Remix.run Logo
trhway 9 hours ago

the explanation what i heard from some financial analytics is that small float with large valuation would create a dog pile/short squeeze type situation among the funds trying to reflect the SpaceX valuation vs. the whole index valuation - 1.8T vs 70T ratio would be 50B of float vs. 2T where is total of index funds is much larger than 2T, and that is even without accounting for retail investors and other, non-index funds, who will buy a part of float too thus reducing further the float available to the index funds. Such squeeze situation would lead to stock price rise leading to valuation rise, ....

>To people in the financial industry, it's fait accompli.

of course, they've engineered a new way of making even more money. The pile of passive money in ver low expenses index funds obviously have been a fat target for them.

>to reflect the market

the described above squeeze is hardly a way to reflect the market

l23k4 3 hours ago | parent [-]

>of course, they've engineered a new way of making even more money. The pile of passive money in ver low expenses index funds obviously have been a fat target for them.
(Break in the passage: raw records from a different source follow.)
r2SCAN+rVV10 run on Ni2Nb (space group #139), (001) facet, t_film = 11.7 Å (remark: doubtful: the average over energy may be far from the value at the Fermi level itself, and can even change the other way) finished: DOS near EF (about ±0.2 eV) = 0.733 states/eV per atom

Calculated properties

crystal & space group & case & theory & remark & result & lab value \\
\hline
CsKO & F-43m & - & PBE+D3(BJ) & - & hole effective mass (harmonic mean over directions) 2.365 m0; second-order elastic constant C11 68.93 GPa; second-order elastic constant C12 10.14 GPa; second-order elastic constant C44 -1.53 GPa & - \\
Li2FeO3 & Cmc21 & -1% biaxial strain in the (100) plane & GGA-PBEsol & - & net magnetization 0.0 μB per atom & - \\
CaZnGeSb2 & P-6m2 & on the lattice of CaZnGeAs2 & LDA & - & DOS within ~0.2 eV of EF 0.363 states/eV per atom & - \\
Ga3P2As & Imm2 & - & GFN1-xTB (tight binding) & - & θD from the mean sound velocity 337.6 K & - \\
Mg2Pb4S5Se & P3m1 & - & GGA-PBE & - & formation energy from the elements -0.7 eV/atom & - \\
NiTi2 & Fm-3m & - & GGA-PBE & without LO-TO splitting & highest Γ-point phonon frequency 249 cm^-1 & - \\
SrAl2TiO6 & I-42m & - & GGA-PBEsol & - & formation energy from the elements -2.9 eV/atom & - \\
Al4Te2SeS & Cm & - & PET-OMAD-S+D3(BJ) (machine-learned potential) & - & formation energy from the elements -0.5 eV/atom & - \\
TaWCN & P3m1 & - & LDA & - & formation energy from the elements -0.8 eV/atom & - \\
HfZr3Se8 & P-43m & - & GGA-PBEsol & - & atomic volume 23 Å^3/atom & - \\
wurtzite ZnSe & P63mc & +0.5% uniaxial strain along [0001] & HSE06@PBE & - & computed Eg (direct) 2.398 eV & unstrained ZnSe (wurtzite, P63mc): band gap 2.8 eV (300 K, direct) \\
Mg2SSe & P-4m2 & - & PET-OMAD-S (machine-learned potential) & - & formation energy from the elements -1.3 eV/atom & - \\
Zr3Hf & Pm-3m & - & PET-OMat-S (machine-learned potential) & - & formation energy from the elements 0.0 eV/atom & - \\
Ag2Se & Fm-3m & - & PW91 & - & formation energy from the elements 0.0 eV/atom & Ag2Se (P212121): formation enthalpy -9 kcal/mol (298 K) \\
Au4InGe & R3 & - & GGA-PBEsol & - & DOS within ~0.2 eV of EF 0.343 states/eV per atom & - \\
Cu2Cd2N & P4/mmm & at 3 GPa & AM05 & - & atomic volume 14 Å^3/atom & - \\
HfZrTi2Si8 & Cm & at 4 GPa & GGA-PBE & - & cell length a 7.176 Å; unit-cell edge length b 7.190 Å; unit cell dimension c 7.220 Å; calculated density 5.432 g/cm³; average nearest-neighbor distance 2.519 Å; shortest center-to-vertex distance in the Zr coordination polyhedron 2.661 Å & - \\
TiPtS4 & P3m1 & - & GGA-PBE & - & computed band gap 0.0 eV & - \\
hexagonal ReB2 & - & at 8 GPa & GGA-PBE & - & computed band gap 0.0 eV & - \\
zinc blende CdS & - & - & GGA-PBE & - & atomic volume 26 Å^3/atom & volume 24.81 Å³/atom (diffraction) \\
BaZrS3 & P63/mmc & - & GGA-PBEsol & doubtful: it includes the strain energy of another functional's geometry & formation energy from the elements -1.8 eV/atom & - \\
Sr2CaWO6 & P21/c & - & PBE0@PBE & - & computed band gap 5.7 eV & optical gap 3.6 eV (at room temperature, from the onset of optical absorption) \\
demicheleite-(Cl) (BiSCl) & - & +3% biaxial strain in the (001) plane & PBE+D3(BJ) & - & cell length a 8.012 Å; unit-cell edge length b 4.107 Å; unit cell dimension c 9.387 Å; calculated density 5.946 g/cm³; average nearest-neighbor distance 2.717 Å; shortest center-to-vertex distance in the S coordination polyhedron 2.623 Å & BiSCl (Pnma): a = 7.751, b = 3.995, c = 9.992 Å (diffraction, on the paper's own axes); unstrained BiSCl (Pnma): density 6.04 g/cm³ (298 K, X-ray) \\
GaGeSbSe4 & I-4m2 & at 6 GPa & GGA-PBEsol & - & computed band gap 0.0 eV & - \\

Are you planning to substantiate this conspiracy theory in any way?

trhway an hour ago | parent [-]

Where do you see a conspiracy theory? I've shown the numbers, it is simple arithmetics.

The situation is similar with mortgage CDS back then - no conspiracy theory/whatever, they just found a way to make AAA bonds out of junk. It was a simple arithmetics too. Everybody knew the arithmetics and was doing it.

Now is the same - they talked about that expected float/valuation squeeze even on NPR - this is where i heard it, i'm not that into finance markets to come up with it myself :)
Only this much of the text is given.